Maintaining production systems is one of those unfortunate tasks that we need to deal with… I mean, why can’t they just run themselves? I get tired of daily tasks extremely quickly. Now that I have a few ongoing Elasticsearch clusters to deal with, I had to come up with a way to keep them singing.
As a developer, I usually don’t have to deal with these kind of things, but in startup world, I get to do it all from maintenance, monitoring, development, etc.

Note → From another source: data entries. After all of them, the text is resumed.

Q: What does ML-r2SCAN+rVV10 give for the (100) surface of Be2YInTe5 (Cmc21) (from the bulk band edges)?
A: The ionization energy is 5.15 eV.

Q: What does ML-r2SCAN+U give for the (11-20) surface of CaTiV(PO4)3 (R3c) (from the bulk band edges)?
A: The ionization energy is 7.21 eV.

Task: estimate the ML-HSE06 result for a (114)-oriented Al3KP2Se2 surface (P-4m2) (from the bulk band edges).
Answer: ionization energy 5.43 eV

Q: What does ML-r2SCAN give for a (01-11)-oriented Ca2Li3PN4 surface (P-3m1) (from the bulk band edges)?
A: The ionization energy is 2.68 eV.

Q: What does ML-HSE06 give for a (010)-oriented YNbO8S2 surface (Cmce) (from the bulk band edges)?
A: The ionization energy is 7.25 eV.

Task: estimate the ML-HSE06 result for a (102)-oriented Y6N3S4Br surface (Pnma) (from the bulk band edges).
Answer: ionization energy 5.45 eV

Task: estimate the ML-r2SCAN result for the (010) surface of Ba4Lu6O13 (Iba2) (from the bulk band edges).
Answer: ionization energy 4.75 eV

Task: estimate the ML-r2SCAN result for a (201)-oriented C12H12O3 surface (P-1) (from the bulk band edges).
Answer: ionization energy 5.70 eV

Q: What does ML-r2SCAN+U give for a (71-1)-oriented Ni2As2O7 surface (C2/m) (from the bulk band edges)?
A: The ionization energy is 8.31 eV.

Task: estimate the ML-HSE06 result for a (010)-oriented C12H12CdF2Al6 surface (P-1) (from the bulk band edges).
Answer: ionization energy 5.33 eV

Task: estimate the ML-r2SCAN+U result for a (001)-oriented BaMnO4B surface (Pnma) (from the bulk band edges).
Answer: ionization energy 4.61 eV

Q: What does ML-HSE06 give for the (310) surface of CuNiO2 (C2/m) (from the bulk band edges)?
A: The ionization energy is 5.68 eV.

Q: What does ML-HSE06 give for a (001)-oriented Ga3Mg12Sb2As6P3 surface (P1) (from the bulk band edges)?
A: The ionization energy is 4.72 eV.

Q: What does ML-r2SCAN+rVV10 give for the (01-13) surface of SnSe2 (P-3m1) (from the bulk band edges)?
A: The ionization energy is 6.23 eV.

Q: What does ML-HSE06 give for the (20-1) surface of BaCu2F6 (C2/m) (from the bulk band edges)?
A: The ionization energy is 8.44 eV.

Q: What does ML-r2SCAN+rVV10 give for a (100)-oriented Al2Te3 surface (P21/c) (from the bulk band edges)?
A: The ionization energy is 5.51 eV.

Task: estimate the ML-HSE06 result for the (001) surface of ThHfO4 (I41/a) (from the bulk band edges).
Answer: ionization energy 8.18 eV

Q: What does ML-r2SCAN+U give for the (0001) surface of ZnCoMnF6 (P-31c) (from the bulk band edges)?
A: The ionization energy is 6.82 eV.

Q: What does ML-r2SCAN give for the (001) surface of Ba5Al3F19 (I4/m) (from the bulk band edges)?
A: The ionization energy is 7.76 eV.

Task: estimate the ML-HSE06 result for a (001)-oriented AcCeNa2Se4 surface (P2/m) (from the bulk band edges).
Answer: ionization energy 3.91 eV

Q: What does ML-r2SCAN give for a (10-10)-oriented La3WO9As surface (P63) (from the bulk band edges)?
A: The ionization energy is 6.08 eV.

Q: What does ML-r2SCAN+rVV10 give for a (110)-oriented GaBeCdCuTe4 surface (I-4) (from the bulk band edges)?
A: The ionization energy is 5.04 eV.

Q: What does ML-HSE06 give for the (010) surface of Na2RuO4 (Pnma) (from the bulk band edges)?
A: The ionization energy is 6.24 eV.

Task: estimate the ML-r2SCAN+U result for a (012)-oriented Ba3Na5KO6 surface (P21/m) (from the bulk band edges).
Answer: ionization energy 2.93 eV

Jenkins makes this kind of stuff super easy. With a slew of python programs, that use parameters/environment variables to connect to the right Elasticsearch cluster, I’m able to perform the following tasks, in order (order is key)
- Create Snapshot
- Monitor Snapshot until it’s done
- Delete Old Data ( This is especially interesting in our use case, we have a lot of intentional False Positive data for connectivity testing)
- Force Merge Indices
I have Jenkins set up to trigger the down stream jobs after the prior completes.
I could do a cool Jenkins Pipeline…. in my spare time.
Daily snapshots are critical in case of cluster failure. With a four node cluster, I’m running in a fairly safe setup, but if something goes catastrophically bad, I can always restore from a snapshot. My setup has my snapshots going to AWS S3 buckets.
Delete Old Data:
When dealing with network monitoring, network sensors and storing of NSM data (see Suricata NSM Fields ), we have determined one easy way to test end to end integration is by inserting some obviously fake False Positives into our system. We have stood up a Threat Intelligence Platform (Soltra Edge) to serve some fake Indicator/Observables. Google.com, Yahoo.com, etc. They show up in everyone’s networks if there is user traffic. Now, this is great to determine connectivity, but long term that comes to be LOTS of traffic that I really don’t need to store…. so, they get deleted.
Force Merge Indices
There is a lot of magic that happens in Elasticsearch. Thats’s fantastic. Force Merging allows ES to effectively shrink the number of segments in a shard, thereby increasing performance when querying it. This is really only useful for indices that are no longer receiving data. In our use case, that’s historical data. I delete the old data, then force merge it.
A day in the life.. of Jenkins.